502 Bad Gateway in Web GUI at 1500+ Captive Portal Users – Need Tuning Suggestions
-
We are encountering a “502 Bad Gateway (nginx)” error in the Web GUI whenever the captive portal user count exceeds approximately 1,500. Under normal load conditions (below 1,000 users), the system operates without issues.
We are able to temporarily regain access by using the “Restart PHP-FPM” option, but the same issue reoccurs after some time.

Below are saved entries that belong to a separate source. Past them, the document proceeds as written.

Relaxed structures: ZnO

Films of ZnO with (001) faces were cut to different thicknesses. Each has the bulk's composition, and bare surfaces. The in-plane lattice was held at the bulk's, and all atoms relaxed.

ZnO (Pnma), relaxed in HSE06:
{"group": "Pnma", "cell": {"a": 11.36, "b": 3.3, "c": 5.237}, "sites": [["O", "4c", 0.0446, 0.25, 0.7905], ["O", "4c", 0.2103, 0.25, 0.3016], ["Zn", "4c", 0.0456, 0.25, 0.2006], ["Zn", "4c", 0.2086, 0.25, 0.6823]]}

ZnO (Pnma), relaxed in PBEsol:
{"group": "Pnma", "cell": {"a": 11.334, "b": 3.287, "c": 5.181}, "sites": [["O", "4c", 0.0445, 0.25, 0.7883], ["O", "4c", 0.2105, 0.25, 0.3006], ["Zn", "4c", 0.0455, 0.25, 0.2042], ["Zn", "4c", 0.2088, 0.25, 0.6836]]}

ZnO (Pnma), relaxed in r2SCAN:
{"group": "Pnma", "cell": {"a": 11.365, "b": 3.294, "c": 5.158}, "sites": [["O", "4c", 0.0443, 0.25, 0.7866], ["O", "4c", 0.2103, 0.25, 0.299], ["Zn", "4c", 0.0451, 0.25, 0.2058], ["Zn", "4c", 0.2088, 0.25, 0.6843]]}

ZnO (Pnma), relaxed in r2SCAN+D3(BJ):
{"group": "Pnma", "cell": {"a": 11.372, "b": 3.293, "c": 5.078}, "sites": [["O", "4c", 0.044, 0.25, 0.7826], ["O", "4c", 0.2102, 0.25, 0.2963], ["Zn", "4c", 0.0446, 0.25, 0.21], ["Zn", "4c", 0.2089, 0.25, 0.687]]}

The (001) surface of ZnO (Pnma), 5.2 Å film, relaxed in HSE06:
16
Lattice="11.3607 0 0 0 3.2996 0 0 0 16.2807" pbc="T T F"
O 2.37 0.825 6.938
O 8.051 0.825 6.938
O 5.211 2.475 6.938
O 10.891 2.475 6.938
Zn 0.471 0.825 6.996
Zn 6.151 0.825 6.996
Zn 3.311 2.475 6.996
Zn 8.991 2.475 6.996
O 0.47 0.825 9.343
Zn 2.369 0.825 9.285
O 6.15 0.825 9.343
Zn 8.05 0.825 9.285
O 3.31 2.475 9.343
Zn 5.21 2.475 9.285
O 8.99 2.475 9.343
Zn 10.89 2.475 9.285

The (001) surface of ZnO (Pnma), 5.2 Å film, relaxed in PBEsol:
16
Lattice="11.3339 0 0 0 3.287 0 0 0 16.2807" pbc="T T F"
O 2.364 0.822 6.937
O 8.031 0.822 6.936
O 5.198 2.465 6.937
O 10.865 2.465 6.936
Zn 0.47 0.822 7.015
Zn 6.137 0.822 7.015
Zn 3.304 2.465 7.015
Zn 8.971 2.465 7.015
O 0.469 0.822 9.345
Zn 2.363 0.822 9.266
O 6.136 0.822 9.344
Zn 8.03 0.822 9.266
O 3.303 2.465 9.344
Zn 5.197 2.465 9.266
O 8.97 2.465 9.344
Zn 10.864 2.465 9.266

The (001) surface of ZnO (Pnma), 5.2 Å film, relaxed in r2SCAN:
16
Lattice="11.3641 0 0 0 3.2939 0 0 0 16.2807" pbc="T T F"
O 2.37 0.823 6.945
O 8.052 0.823 6.945
O 5.211 2.47 6.945
O 10.893 2.47 6.945
Zn 0.472 0.823 7.009
Zn 6.154 0.823 7.009
Zn 3.313 2.47 7.009
Zn 8.995 2.47 7.009
O 0.471 0.823 9.335
Zn 2.369 0.823 9.271
O 6.153 0.823 9.335
Zn 8.051 0.823 9.271
O 3.312 2.47 9.335
Zn 5.21 2.47 9.271
O 8.994 2.47 9.335
Zn 10.892 2.47 9.271

The (001) surface of ZnO (Pnma), 5.2 Å film, relaxed in r2SCAN+D3(BJ):
16
Lattice="11.3712 0 0 0 3.2932 0 0 0 16.2807" pbc="T T F"
O 2.371 0.823 6.948
O 8.057 0.823 6.948
O 5.214 2.47 6.948
O 10.899 2.47 6.948
Zn 0.472 0.823 7.013
Zn 6.158 0.823 7.013
Zn 3.315 2.47 7.013
Zn 9.001 2.47 7.013
O 0.472 0.823 9.333
Zn 2.37 0.823 9.267
O 6.157 0.823 9.333
Zn 8.056 0.823 9.267
O 3.315 2.47 9.333
Zn 5.213 2.47 9.267
O 9 2.47 9.333
Zn 10.899 2.47 9.267

The (001) surface of ZnO (Pnma), 7.8 Å film, relaxed in HSE06:
24
Lattice="11.3607 0 0 0 3.2996 0 0 0 18.8719" pbc="T T F"
O 2.374 0.825 7.033
O 8.053 0.825 7.032
O 5.214 2.475 7.033
O 10.894 2.475 7.034
Zn 0.473 0.825 7.079
Zn 6.153 0.825 7.079
Zn 3.314 2.475 7.08
Zn 8.993 2.475 7.08
O 0.472 0.825 9.436
Zn 2.371 0.825 9.433
O 6.152 0.825 9.436
Zn 8.052 0.825 9.439
O 3.312 2.475 9.436
Zn 5.212 2.475 9.439
O 8.992 2.475 9.436
Zn 10.893 2.475 9.433
Zn 0.473 0.825 11.792
O 2.373 0.825 11.839
Zn 6.154 0.825 11.793
O 8.054 0.825 11.839
Zn 3.313 2.475 11.792
O 5.213 2.475 11.838
Zn 8.995 2.475 11.792
O 10.894 2.475 11.839

The (001) surface of ZnO (Pnma), 7.8 Å film, relaxed in PBEsol:
24
Lattice="11.3339 0 0 0 3.287 0 0 0 18.8719" pbc="T T F"
O 2.367 0.822 7.044
O 10.867 2.465 7.046
Zn 0.474 0.822 7.106
Zn 6.138 0.822 7.105
O 8.033 0.822 7.051
Zn 3.304 2.465 7.106
O 5.199 2.465 7.051
Zn 8.975 2.465 7.103
O 0.472 0.822 9.433
Zn 2.366 0.822 9.443
O 6.139 0.822 9.439
Zn 8.033 0.822 9.429
O 3.305 2.465 9.434
Zn 5.199 2.465 9.433
O 8.972 2.465 9.438
Zn 10.866 2.465 9.439
Zn 0.471 0.822 11.767
O 2.367 0.822 11.821
Zn 6.141 0.822 11.766
O 8.034 0.822 11.828
Zn 3.308 2.465 11.769
O 5.2 2.465 11.826
Zn 8.971 2.465 11.765
O 10.866 2.465 11.821

The (001) surface of ZnO (Pnma), 7.8 Å film, relaxed in r2SCAN:
24
Lattice="11.3641 0 0 0 3.2939 0 0 0 18.8719" pbc="T T F"
Zn 0.475 0.823 7.108
O 2.373 0.823 7.058
Zn 6.155 0.823 7.109
O 8.054 0.823 7.06
Zn 3.315 2.47 7.109
O 5.213 2.47 7.057
Zn 8.998 2.47 7.109
O 10.896 2.47 7.059
O 0.473 0.823 9.437
Zn 2.372 0.823 9.439
O 6.155 0.823 9.435
Zn 8.054 0.823 9.433
O 3.314 2.47 9.437
Zn 5.213 2.47 9.437
O 8.997 2.47 9.435
Zn 10.895 2.47 9.435
Zn 0.473 0.823 11.763
O 2.372 0.823 11.812
Zn 6.157 0.823 11.764
O 8.055 0.823 11.814
Zn 3.316 2.47 11.763
O 5.214 2.47 11.813
Zn 8.997 2.47 11.763
O 10.895 2.47 11.815

The (001) surface of ZnO (Pnma), 7.8 Å film, relaxed in r2SCAN+D3(BJ):
24
Lattice="11.3712 0 0 0 3.2932 0 0 0 18.8719" pbc="T T F"
Zn 0.475 0.823 7.122
O 2.374 0.823 7.074
Zn 6.16 0.823 7.123
O 8.059 0.823 7.073
Zn 3.317 2.47 7.124
O 5.216 2.47 7.074
Zn 9.003 2.47 7.122
O 10.902 2.47 7.072
O 0.475 0.823 9.435
Zn 2.373 0.823 9.437
O 6.16 0.823 9.437
Zn 8.059 0.823 9.435
O 3.318 2.47 9.436
Zn 5.216 2.47 9.436
O 9.003 2.47 9.436
Zn 10.902 2.47 9.436
Zn 0.475 0.823 11.749
Zn 6.16 0.823 11.75
Zn 3.318 2.47 11.75
Zn 9.003 2.47 11.748
O 2.373 0.823 11.799
O 8.059 0.823 11.798
O 5.216 2.47 11.8
O 10.902 2.47 11.798

The (001) surface of ZnO (Pnma), 10.4 Å film, relaxed in HSE06:
32
Lattice="11.3607 0 0 0 3.2996 0 0 0 21.4632" pbc="T T F"
O 2.389 0.825 6.799
Zn 9.009 2.475 6.991
Zn 0.551 0.825 7.116
Zn 6.096 0.825 7.122
O 8.053 0.825 7.131
Zn 3.276 2.475 7.127
O 5.229 2.475 7.082
O 10.876 2.475 7.101
Zn 8.055 0.825 9.297
O 3.281 2.475 9.313
O 0.483 0.825 9.403
Zn 10.908 2.475 9.364
O 6.169 0.825 9.579
Zn 5.171 2.475 9.562
O 8.991 2.475 9.64
Zn 2.384 0.825 9.707
O 2.37 0.825 11.824
Zn 8.976 2.475 11.756
Zn 6.19 0.825 11.901
O 5.191 2.475 11.884
Zn 0.453 0.825 12.099
O 10.878 2.475 12.06
O 8.079 0.825 12.15
Zn 3.306 2.475 12.166
Zn 8.085 0.825 14.336
O 3.308 2.475 14.332
Zn 5.265 2.475 14.341
Zn 10.809 2.475 14.347
O 0.484 0.825 14.362
O 6.132 0.825 14.381
Zn 2.351 0.825 14.472
O 8.971 2.475 14.664

The (001) surface of ZnO (Pnma), 10.4 Å film, relaxed in PBEsol:
32
Lattice="11.3339 0 0 0 3.287 0 0 0 21.4632" pbc="T T F"
O 2.391 0.822 6.791
Zn 9.002 2.465 7.034
O 8.034 0.822 7.137
O 5.211 2.465 7.124
O 10.866 2.465 7.146
Zn 0.567 0.822 7.166
Zn 6.081 0.822 7.159
Zn 3.26 2.465 7.157
Zn 8.033 0.822 9.286
O 3.27 2.465 9.304
O 0.492 0.822 9.437
Zn 10.884 2.465 9.397
O 6.159 0.822 9.604
Zn 5.156 2.465 9.566
O 8.966 2.465 9.644
Zn 2.391 0.822 9.728
Zn 8.943 2.465 11.736
O 2.368 0.822 11.819
Zn 6.177 0.822 11.897
O 5.175 2.465 11.859
O 10.842 2.465 12.027
Zn 0.45 0.822 12.066
O 8.064 0.822 12.159
Zn 3.301 2.465 12.178
O 0.468 0.822 14.317
O 6.123 0.822 14.339
Zn 8.074 0.822 14.307
O 3.3 2.465 14.326
Zn 5.253 2.465 14.304
Zn 10.767 2.465 14.298
Zn 2.332 0.822 14.429
O 8.943 2.465 14.672

The (001) surface of ZnO (Pnma), 10.4 Å film, relaxed in r2SCAN:
32
Lattice="11.3641 0 0 0 3.2939 0 0 0 21.4632" pbc="T T F"
O 2.39 0.823 6.864
O 5.228 2.47 7.136
Zn 9.02 2.47 7.063
Zn 0.552 0.823 7.18
Zn 6.103 0.823 7.17
O 8.055 0.823 7.163
Zn 3.279 2.47 7.175
O 10.889 2.47 7.167
Zn 8.053 0.823 9.318
O 3.286 2.47 9.339
Zn 10.911 2.47 9.43
O 0.49 0.823 9.464
O 6.172 0.823 9.593
Zn 5.176 2.47 9.568
O 8.99 2.47 9.638
Zn 2.394 0.823 9.714
Zn 8.971 2.47 11.749
O 2.374 0.823 11.825
Zn 6.188 0.823 11.895
O 5.192 2.47 11.87
Zn 0.453 0.823 12.033
O 10.874 2.47 11.999
O 8.078 0.823 12.124
Zn 3.311 2.47 12.145
O 0.475 0.823 14.297
O 6.137 0.823 14.327
Zn 8.085 0.823 14.288
O 3.309 2.47 14.3
Zn 5.261 2.47 14.293
Zn 10.812 2.47 14.283
Zn 2.344 0.823 14.401
O 8.974 2.47 14.599

The (001) surface of ZnO (Pnma), 10.4 Å film, relaxed in r2SCAN+D3(BJ):
32
Lattice="11.3712 0 0 0 3.2932 0 0 0 21.4632" pbc="T T F"
O 2.386 0.823 6.944
Zn 9.025 2.47 7.128
Zn 0.54 0.823 7.226
Zn 6.115 0.823 7.208
O 8.058 0.823 7.194
Zn 3.285 2.47 7.216
O 5.227 2.47 7.176
O 10.897 2.47 7.209
Zn 8.054 0.823 9.361
O 3.293 2.47 9.383
O 0.488 0.823 9.511
Zn 10.916 2.47 9.479
O 6.172 0.823 9.599
Zn 5.185 2.47 9.573
O 8.994 2.47 9.634
Zn 2.394 0.823 9.703
O 2.377 0.823 11.829
Zn 8.977 2.47 11.761
Zn 6.186 0.823 11.89
O 5.199 2.47 11.864
Zn 0.455 0.823 11.984
O 10.883 2.47 11.952
O 8.078 0.823 12.08
Zn 3.317 2.47 12.102
Zn 8.086 0.823 14.247
Zn 10.831 2.47 14.237
O 0.474 0.823 14.254
Zn 2.347 0.823 14.336
O 6.144 0.823 14.288
O 3.313 2.47 14.27
Zn 5.256 2.47 14.255
O 8.985 2.47 14.519

The (001) surface of ZnO (Pnma), 13.0 Å film, relaxed in HSE06:
40
Lattice="11.3607 0 0 0 3.2996 0 0 0 24.0544" pbc="T T F"
O 2.396 0.825 6.709
Zn 9.013 2.475 6.923
Zn 0.576 0.825 7.093
Zn 6.085 0.825 7.126
O 8.061 0.825 7.122
Zn 3.257 2.475 7.116
O 5.229 2.475 7.093
O 10.871 2.475 7.074
O 0.484 0.825 9.346
Zn 8.076 0.825 9.258
O 3.248 2.475 9.265
Zn 10.917 2.475 9.298
Zn 5.134 2.475 9.548
O 6.187 0.825 9.561
O 9.004 2.475 9.692
Zn 2.378 0.825 9.781
O 2.371 0.825 11.837
Zn 6.168 0.825 11.775
O 5.184 2.475 11.804
Zn 9.002 2.475 11.758
O 8.051 0.825 12.217
Zn 0.488 0.825 12.279
Zn 3.321 2.475 12.296
O 10.864 2.475 12.25
Zn 8.058 0.825 14.274
O 3.324 2.475 14.362
O 0.507 0.825 14.493
Zn 10.815 2.475 14.506
O 6.164 0.825 14.708
Zn 2.396 0.825 14.796
Zn 5.237 2.475 14.756
O 8.928 2.475 14.79
Zn 0.404 0.825 16.929
O 2.381 0.825 16.932
Zn 8.937 2.475 16.938
Zn 6.256 0.825 16.961
O 5.191 2.475 16.981
O 10.909 2.475 16.961
Zn 3.332 2.475 17.131
O 8.076 0.825 17.346

The (001) surface of ZnO (Pnma), 13.0 Å film, relaxed in PBEsol:
40
Lattice="11.3339 0 0 0 3.287 0 0 0 24.0544" pbc="T T F"
O 2.394 0.822 6.727
Zn 9.002 2.465 6.997
O 5.206 2.465 7.141
O 10.86 2.465 7.134
Zn 0.587 0.822 7.158
Zn 6.068 0.822 7.177
O 8.037 0.822 7.151
Zn 3.241 2.465 7.158
Zn 8.049 0.822 9.276
O 3.237 2.465 9.277
O 0.489 0.822 9.403
Zn 10.892 2.465 9.352
O 6.169 0.822 9.598
Zn 5.121 2.465 9.57
O 8.978 2.465 9.706
Zn 2.383 0.822 9.804
O 2.368 0.822 11.84
Zn 6.15 0.822 11.809
O 5.166 2.465 11.822
Zn 8.974 2.465 11.754
Zn 0.483 0.822 12.245
O 8.035 0.822 12.214
O 10.833 2.465 12.232
Zn 3.307 2.465 12.3
Zn 8.05 0.822 14.251
O 3.311 2.465 14.349
O 0.502 0.822 14.456
Zn 10.788 2.465 14.484
O 6.156 0.822 14.651
Zn 5.225 2.465 14.703
Zn 2.382 0.822 14.779
O 8.904 2.465 14.777
Zn 0.401 0.822 16.878
O 2.37 0.822 16.904
Zn 6.254 0.822 16.896
O 5.193 2.465 16.921
Zn 8.907 2.465 16.897
O 10.873 2.465 16.913
Zn 3.335 2.465 17.058
O 8.061 0.822 17.327

The (001) surface of ZnO (Pnma), 13.0 Å film, relaxed in r2SCAN:
40
Lattice="11.3641 0 0 0 3.2939 0 0 0 24.0544" pbc="T T F"
O 2.395 0.823 6.799
Zn 9.023 2.47 7.033
Zn 0.575 0.823 7.185
Zn 6.09 0.823 7.195
O 8.058 0.823 7.182
Zn 3.26 2.47 7.187
O 5.226 2.47 7.167
O 10.885 2.47 7.17
Zn 8.064 0.823 9.309
O 3.256 2.47 9.316
O 0.487 0.823 9.448
Zn 10.923 2.47 9.397
O 6.181 0.823 9.616
Zn 5.142 2.47 9.591
O 9 2.47 9.703
Zn 2.39 0.823 9.808
Zn 6.163 0.823 11.839
Zn 8.995 2.47 11.761
O 2.377 0.823 11.855
O 5.184 2.47 11.859
Zn 0.481 0.823 12.215
O 8.059 0.823 12.2
O 10.866 2.47 12.195
Zn 3.313 2.47 12.294
Zn 8.072 0.823 14.246
O 0.499 0.823 14.438
O 3.318 2.47 14.351
Zn 10.824 2.47 14.463
O 6.169 0.823 14.606
Zn 2.382 0.823 14.745
Zn 5.241 2.47 14.657
O 8.938 2.47 14.738
Zn 0.408 0.823 16.86
O 2.376 0.823 16.873
Zn 6.257 0.823 16.87
O 5.203 2.47 16.885
Zn 8.942 2.47 16.867
O 10.908 2.47 16.887
Zn 3.341 2.47 17.021
O 8.077 0.823 17.255

The (001) surface of ZnO (Pnma), 13.0 Å film, relaxed in r2SCAN+D3(BJ):
40
Lattice="11.3712 0 0 0 3.2932 0 0 0 24.0544" pbc="T T F"
O 2.391 0.823 6.898
Zn 9.03 2.47 7.133
O 8.061 0.823 7.24
Zn 3.272 2.47 7.249
O 5.23 2.47 7.219
Zn 0.568 0.823 7.265
Zn 6.1 0.823 7.252
O 10.897 2.47 7.257
Zn 8.054 0.823 9.371
O 3.272 2.47 9.374
O 0.487 0.823 9.548
Zn 10.929 2.47 9.483
Zn 5.154 2.47 9.645
O 6.176 0.823 9.667
O 8.999 2.47 9.714
Zn 2.401 0.823 9.821
Zn 8.993 2.47 11.775
O 2.382 0.823 11.873
Zn 6.161 0.823 11.906
O 5.187 2.47 11.909
Zn 0.476 0.823 12.148
O 10.872 2.47 12.145
O 8.067 0.823 12.182
Zn 3.308 2.47 12.28
Zn 8.086 0.823 14.234
O 3.313 2.47 14.341
O 0.491 0.823 14.388
Zn 10.84 2.47 14.409
O 6.173 0.823 14.507
Zn 5.243 2.47 14.572
Zn 2.369 0.823 14.683
O 8.957 2.47 14.68
Zn 0.414 0.823 16.803
O 2.376 0.823 16.815
Zn 6.253 0.823 16.789
O 5.211 2.47 16.797
Zn 8.957 2.47 16.806
O 10.916 2.47 16.835
Zn 3.345 2.47 16.922
O 8.077 0.823 17.156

We seek your guidance on fine-tuning the configuration to support higher loads (2,000+ users).
Server Details:
Version: pfSense CE 2.7.2-RELEASE (amd64) CPU: Intel® Xeon® Gold 5318Y @ 2.10GHz, 96 CPUs (2 packages × 24 cores × 2 threads), AES-NI enabled, QAT disabled RAM: 128 GB Storage: 1 TB HDD
-
What do you see logged when that happens?

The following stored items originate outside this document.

O 1.504 11.24 3.514
O 12.203 5.319 3.608
Si 11.397 13.492 3.657
C 4.052 10.022 3.839
O 10.07 0.593 3.896
H 3.57 9.044 3.939
O 3.151 0.806 4.135
O 10.948 3.077 4.108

Check the Monitoring Graphs for memory usage vs CP users.
I would try bumping the PHP memory limit in Sys > Adv > Misc and see if that changes the time it takes to fail. Start by doubling it.
That hardware is massively overpowered for almost all deployments. What throughput does/can it pass?
-
@stephenw10 Thanks for the suggestion. Memory limit increased to 3072.
This system has 10 Gbps. -
@iamsumesh This issue is present in version 2.7 of pfSense. It seems the transition from IPFW to PF in the 2.7.x branch might be causing problems, or it may be related to the underlying operating system (FreeBSD). Even if you double the CPU and RAM, it will not work. Enabling the captive portal in 2.7.2 directed most traffic to CPU0, causing it to overload and crash the entire system.
You could try upgrading to version 2.8.1 to see if it resolves the issue (I have not personally tested this yet). However, version 2.7.2 will not work; I have already reported this problem.
https://forum.netgate.com/post/1151842
-